**WHAT IS NEEDED**
Repeat the lines below exactly as written, please, from the line with "Si -6.938 6.937 9.713" to the line with "Ge -5.546 8.322 13.869", both lines included, and no others.

Dataset entries
-------------------------

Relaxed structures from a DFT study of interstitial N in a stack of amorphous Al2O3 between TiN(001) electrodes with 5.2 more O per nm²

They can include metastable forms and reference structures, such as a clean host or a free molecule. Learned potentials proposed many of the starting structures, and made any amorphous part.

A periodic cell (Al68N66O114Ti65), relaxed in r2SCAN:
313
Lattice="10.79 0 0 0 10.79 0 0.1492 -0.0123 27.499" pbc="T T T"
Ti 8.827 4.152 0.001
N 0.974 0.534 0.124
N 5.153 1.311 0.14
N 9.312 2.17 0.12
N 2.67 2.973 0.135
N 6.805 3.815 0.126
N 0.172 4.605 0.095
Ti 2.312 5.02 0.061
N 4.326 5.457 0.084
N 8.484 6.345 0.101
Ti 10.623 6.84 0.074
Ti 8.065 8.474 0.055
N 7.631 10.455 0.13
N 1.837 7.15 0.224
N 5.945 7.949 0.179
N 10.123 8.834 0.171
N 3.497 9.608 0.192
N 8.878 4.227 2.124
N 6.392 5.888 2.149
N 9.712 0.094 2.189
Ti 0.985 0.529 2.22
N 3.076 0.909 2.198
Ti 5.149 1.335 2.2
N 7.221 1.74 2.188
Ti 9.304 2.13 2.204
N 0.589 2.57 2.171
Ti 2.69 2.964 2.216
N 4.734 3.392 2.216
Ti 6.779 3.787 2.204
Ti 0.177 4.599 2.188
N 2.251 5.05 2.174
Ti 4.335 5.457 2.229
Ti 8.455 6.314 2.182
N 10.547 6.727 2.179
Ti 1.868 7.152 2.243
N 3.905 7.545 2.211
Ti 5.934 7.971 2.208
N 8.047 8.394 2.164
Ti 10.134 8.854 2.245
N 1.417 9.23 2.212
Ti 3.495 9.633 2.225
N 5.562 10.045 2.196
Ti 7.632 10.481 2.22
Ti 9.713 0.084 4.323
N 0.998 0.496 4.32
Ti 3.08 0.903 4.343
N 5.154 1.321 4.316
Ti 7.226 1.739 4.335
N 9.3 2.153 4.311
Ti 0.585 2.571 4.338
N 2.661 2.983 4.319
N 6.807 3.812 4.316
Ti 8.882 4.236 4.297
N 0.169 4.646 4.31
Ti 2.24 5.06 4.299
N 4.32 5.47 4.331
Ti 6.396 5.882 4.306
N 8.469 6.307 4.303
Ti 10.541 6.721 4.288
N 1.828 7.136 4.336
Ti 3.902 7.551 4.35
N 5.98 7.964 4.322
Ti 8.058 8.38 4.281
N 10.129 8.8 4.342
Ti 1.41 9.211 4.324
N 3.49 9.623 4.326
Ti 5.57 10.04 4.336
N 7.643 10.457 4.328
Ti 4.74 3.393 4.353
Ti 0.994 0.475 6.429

-------------------------

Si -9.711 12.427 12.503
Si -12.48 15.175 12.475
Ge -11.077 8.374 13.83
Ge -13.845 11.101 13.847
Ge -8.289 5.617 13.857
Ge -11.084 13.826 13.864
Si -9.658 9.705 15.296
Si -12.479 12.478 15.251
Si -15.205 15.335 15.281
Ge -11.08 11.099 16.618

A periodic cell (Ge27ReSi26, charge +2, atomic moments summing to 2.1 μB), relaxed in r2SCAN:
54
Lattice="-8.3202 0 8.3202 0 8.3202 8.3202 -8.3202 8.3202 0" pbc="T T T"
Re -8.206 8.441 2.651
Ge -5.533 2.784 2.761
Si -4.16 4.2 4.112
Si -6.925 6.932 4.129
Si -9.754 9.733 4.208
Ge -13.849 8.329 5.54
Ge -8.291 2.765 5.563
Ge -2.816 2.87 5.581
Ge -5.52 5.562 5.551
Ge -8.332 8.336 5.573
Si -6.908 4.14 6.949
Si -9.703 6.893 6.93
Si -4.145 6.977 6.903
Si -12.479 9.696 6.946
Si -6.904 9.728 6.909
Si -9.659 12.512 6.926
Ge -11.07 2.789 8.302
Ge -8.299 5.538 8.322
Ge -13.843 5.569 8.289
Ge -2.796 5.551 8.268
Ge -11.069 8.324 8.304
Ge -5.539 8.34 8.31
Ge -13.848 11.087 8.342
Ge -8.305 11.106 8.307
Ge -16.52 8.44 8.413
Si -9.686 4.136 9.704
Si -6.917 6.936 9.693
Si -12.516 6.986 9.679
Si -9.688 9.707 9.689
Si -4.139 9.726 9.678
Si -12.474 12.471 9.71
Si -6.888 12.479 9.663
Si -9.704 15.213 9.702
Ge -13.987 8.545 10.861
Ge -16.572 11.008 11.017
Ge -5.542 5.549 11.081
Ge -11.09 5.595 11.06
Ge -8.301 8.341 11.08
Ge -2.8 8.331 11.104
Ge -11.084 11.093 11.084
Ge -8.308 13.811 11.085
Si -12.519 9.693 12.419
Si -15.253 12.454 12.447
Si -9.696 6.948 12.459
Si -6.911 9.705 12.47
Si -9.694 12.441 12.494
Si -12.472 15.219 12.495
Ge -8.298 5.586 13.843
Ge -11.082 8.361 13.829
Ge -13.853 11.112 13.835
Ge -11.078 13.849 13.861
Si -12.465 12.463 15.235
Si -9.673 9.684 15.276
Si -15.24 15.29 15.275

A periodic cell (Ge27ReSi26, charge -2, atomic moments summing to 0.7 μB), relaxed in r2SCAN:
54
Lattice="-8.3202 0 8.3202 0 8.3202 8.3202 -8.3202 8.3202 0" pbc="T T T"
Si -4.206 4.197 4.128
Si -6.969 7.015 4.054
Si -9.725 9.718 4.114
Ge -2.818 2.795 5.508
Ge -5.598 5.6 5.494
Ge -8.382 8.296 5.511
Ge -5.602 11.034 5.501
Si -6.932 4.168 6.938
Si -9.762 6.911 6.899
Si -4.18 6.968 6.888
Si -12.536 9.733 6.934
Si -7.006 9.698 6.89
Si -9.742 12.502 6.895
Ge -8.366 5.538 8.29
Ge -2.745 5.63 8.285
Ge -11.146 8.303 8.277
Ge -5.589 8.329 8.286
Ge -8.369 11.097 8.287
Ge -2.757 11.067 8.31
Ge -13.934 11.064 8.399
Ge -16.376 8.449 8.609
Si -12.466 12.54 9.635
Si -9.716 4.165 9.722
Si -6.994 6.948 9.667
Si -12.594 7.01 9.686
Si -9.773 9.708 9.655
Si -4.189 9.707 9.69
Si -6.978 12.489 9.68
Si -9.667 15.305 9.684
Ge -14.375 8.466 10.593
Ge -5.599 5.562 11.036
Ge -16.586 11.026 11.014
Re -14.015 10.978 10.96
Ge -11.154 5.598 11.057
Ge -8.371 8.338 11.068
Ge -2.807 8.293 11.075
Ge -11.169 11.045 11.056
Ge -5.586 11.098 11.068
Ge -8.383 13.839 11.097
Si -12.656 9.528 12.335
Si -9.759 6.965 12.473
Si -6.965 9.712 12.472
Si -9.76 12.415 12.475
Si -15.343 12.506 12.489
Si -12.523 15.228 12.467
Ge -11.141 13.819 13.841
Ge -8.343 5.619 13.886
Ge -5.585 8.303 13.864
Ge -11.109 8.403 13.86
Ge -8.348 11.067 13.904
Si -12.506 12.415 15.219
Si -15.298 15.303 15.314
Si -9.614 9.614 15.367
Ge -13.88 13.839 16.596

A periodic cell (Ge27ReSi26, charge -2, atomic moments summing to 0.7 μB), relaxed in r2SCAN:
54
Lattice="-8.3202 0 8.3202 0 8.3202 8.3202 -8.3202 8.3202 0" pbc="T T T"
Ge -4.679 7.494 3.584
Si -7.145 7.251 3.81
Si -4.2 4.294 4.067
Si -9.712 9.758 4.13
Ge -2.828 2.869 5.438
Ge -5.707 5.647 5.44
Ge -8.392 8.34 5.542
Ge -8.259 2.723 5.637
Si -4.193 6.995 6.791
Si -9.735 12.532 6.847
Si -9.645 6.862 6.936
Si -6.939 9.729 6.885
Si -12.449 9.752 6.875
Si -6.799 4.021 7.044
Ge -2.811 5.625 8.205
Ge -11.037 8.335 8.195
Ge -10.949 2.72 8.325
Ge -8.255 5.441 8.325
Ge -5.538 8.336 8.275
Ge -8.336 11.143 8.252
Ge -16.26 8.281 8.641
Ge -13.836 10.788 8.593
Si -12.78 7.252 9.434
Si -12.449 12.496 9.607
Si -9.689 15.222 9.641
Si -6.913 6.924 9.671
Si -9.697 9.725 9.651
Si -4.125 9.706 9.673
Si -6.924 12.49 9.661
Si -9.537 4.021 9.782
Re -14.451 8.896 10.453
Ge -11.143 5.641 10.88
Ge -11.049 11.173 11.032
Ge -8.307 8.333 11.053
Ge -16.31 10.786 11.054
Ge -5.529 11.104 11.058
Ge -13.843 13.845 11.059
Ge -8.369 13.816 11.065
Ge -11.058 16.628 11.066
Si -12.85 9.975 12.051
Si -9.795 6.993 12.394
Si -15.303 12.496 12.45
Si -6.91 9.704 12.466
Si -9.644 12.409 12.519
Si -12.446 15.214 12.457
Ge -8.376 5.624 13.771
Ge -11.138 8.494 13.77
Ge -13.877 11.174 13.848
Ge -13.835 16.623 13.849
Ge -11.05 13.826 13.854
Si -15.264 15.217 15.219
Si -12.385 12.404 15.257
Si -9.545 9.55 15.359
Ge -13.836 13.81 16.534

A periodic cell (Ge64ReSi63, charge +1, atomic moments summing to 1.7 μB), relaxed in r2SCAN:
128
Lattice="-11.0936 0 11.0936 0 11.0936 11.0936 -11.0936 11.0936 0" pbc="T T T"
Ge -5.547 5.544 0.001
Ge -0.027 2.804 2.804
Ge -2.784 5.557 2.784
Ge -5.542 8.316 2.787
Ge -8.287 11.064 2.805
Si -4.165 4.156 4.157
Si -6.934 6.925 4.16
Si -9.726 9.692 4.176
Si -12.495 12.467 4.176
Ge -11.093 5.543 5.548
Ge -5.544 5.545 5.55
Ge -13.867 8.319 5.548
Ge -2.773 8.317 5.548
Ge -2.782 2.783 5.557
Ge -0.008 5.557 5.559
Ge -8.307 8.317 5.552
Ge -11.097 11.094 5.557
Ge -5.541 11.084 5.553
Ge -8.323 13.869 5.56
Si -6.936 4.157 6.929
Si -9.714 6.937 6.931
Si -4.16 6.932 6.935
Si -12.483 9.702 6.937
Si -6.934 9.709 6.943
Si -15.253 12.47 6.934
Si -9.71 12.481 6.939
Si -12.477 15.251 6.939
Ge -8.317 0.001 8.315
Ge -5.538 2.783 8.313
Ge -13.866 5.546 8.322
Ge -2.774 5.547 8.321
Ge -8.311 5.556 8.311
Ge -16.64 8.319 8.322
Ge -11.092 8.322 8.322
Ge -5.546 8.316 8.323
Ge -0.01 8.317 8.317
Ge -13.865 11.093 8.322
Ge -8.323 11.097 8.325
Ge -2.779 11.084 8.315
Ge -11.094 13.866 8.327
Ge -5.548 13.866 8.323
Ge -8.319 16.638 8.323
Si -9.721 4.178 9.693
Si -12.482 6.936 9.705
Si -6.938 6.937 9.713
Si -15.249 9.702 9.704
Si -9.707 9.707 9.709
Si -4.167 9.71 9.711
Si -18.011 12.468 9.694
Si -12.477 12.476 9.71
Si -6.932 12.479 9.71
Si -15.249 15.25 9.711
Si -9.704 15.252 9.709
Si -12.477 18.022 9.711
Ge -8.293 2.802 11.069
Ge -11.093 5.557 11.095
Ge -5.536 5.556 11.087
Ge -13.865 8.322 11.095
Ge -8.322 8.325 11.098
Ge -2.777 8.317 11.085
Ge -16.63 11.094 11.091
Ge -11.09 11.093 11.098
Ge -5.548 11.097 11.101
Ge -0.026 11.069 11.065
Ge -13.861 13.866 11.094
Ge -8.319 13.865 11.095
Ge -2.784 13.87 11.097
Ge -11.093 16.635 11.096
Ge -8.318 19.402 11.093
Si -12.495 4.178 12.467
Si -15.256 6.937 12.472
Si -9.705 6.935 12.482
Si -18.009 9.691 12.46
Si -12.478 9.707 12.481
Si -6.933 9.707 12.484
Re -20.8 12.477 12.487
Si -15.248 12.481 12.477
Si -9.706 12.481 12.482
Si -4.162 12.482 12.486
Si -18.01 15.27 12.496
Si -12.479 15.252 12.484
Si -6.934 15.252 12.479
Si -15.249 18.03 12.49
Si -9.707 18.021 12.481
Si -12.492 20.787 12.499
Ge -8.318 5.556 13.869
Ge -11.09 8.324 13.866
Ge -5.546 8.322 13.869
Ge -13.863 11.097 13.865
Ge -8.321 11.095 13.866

-------------------------

**RESULT BELOW**
Si -6.938 6.937 9.713
Si -15.249 9.702 9.704
Si -9.707 9.707 9.709
Si -4.167 9.71 9.711
Si -18.011 12.468 9.694
Si -12.477 12.476 9.71
Si -6.932 12.479 9.71
Si -15.249 15.25 9.711
Si -9.704 15.252 9.709
Si -12.477 18.022 9.711
Ge -8.293 2.802 11.069
Ge -11.093 5.557 11.095
Ge -5.536 5.556 11.087
Ge -13.865 8.322 11.095
Ge -8.322 8.325 11.098
Ge -2.777 8.317 11.085
Ge -16.63 11.094 11.091
Ge -11.09 11.093 11.098
Ge -5.548 11.097 11.101
Ge -0.026 11.069 11.065
Ge -13.861 13.866 11.094
Ge -8.319 13.865 11.095
Ge -2.784 13.87 11.097
Ge -11.093 16.635 11.096
Ge -8.318 19.402 11.093
Si -12.495 4.178 12.467
Si -15.256 6.937 12.472
Si -9.705 6.935 12.482
Si -18.009 9.691 12.46
Si -12.478 9.707 12.481
Si -6.933 9.707 12.484
Re -20.8 12.477 12.487
Si -15.248 12.481 12.477
Si -9.706 12.481 12.482
Si -4.162 12.482 12.486
Si -18.01 15.27 12.496
Si -12.479 15.252 12.484
Si -6.934 15.252 12.479
Si -15.249 18.03 12.49
Si -9.707 18.021 12.481
Si -12.492 20.787 12.499
Ge -8.318 5.556 13.869
Ge -11.09 8.324 13.866
Ge -5.546 8.322 13.869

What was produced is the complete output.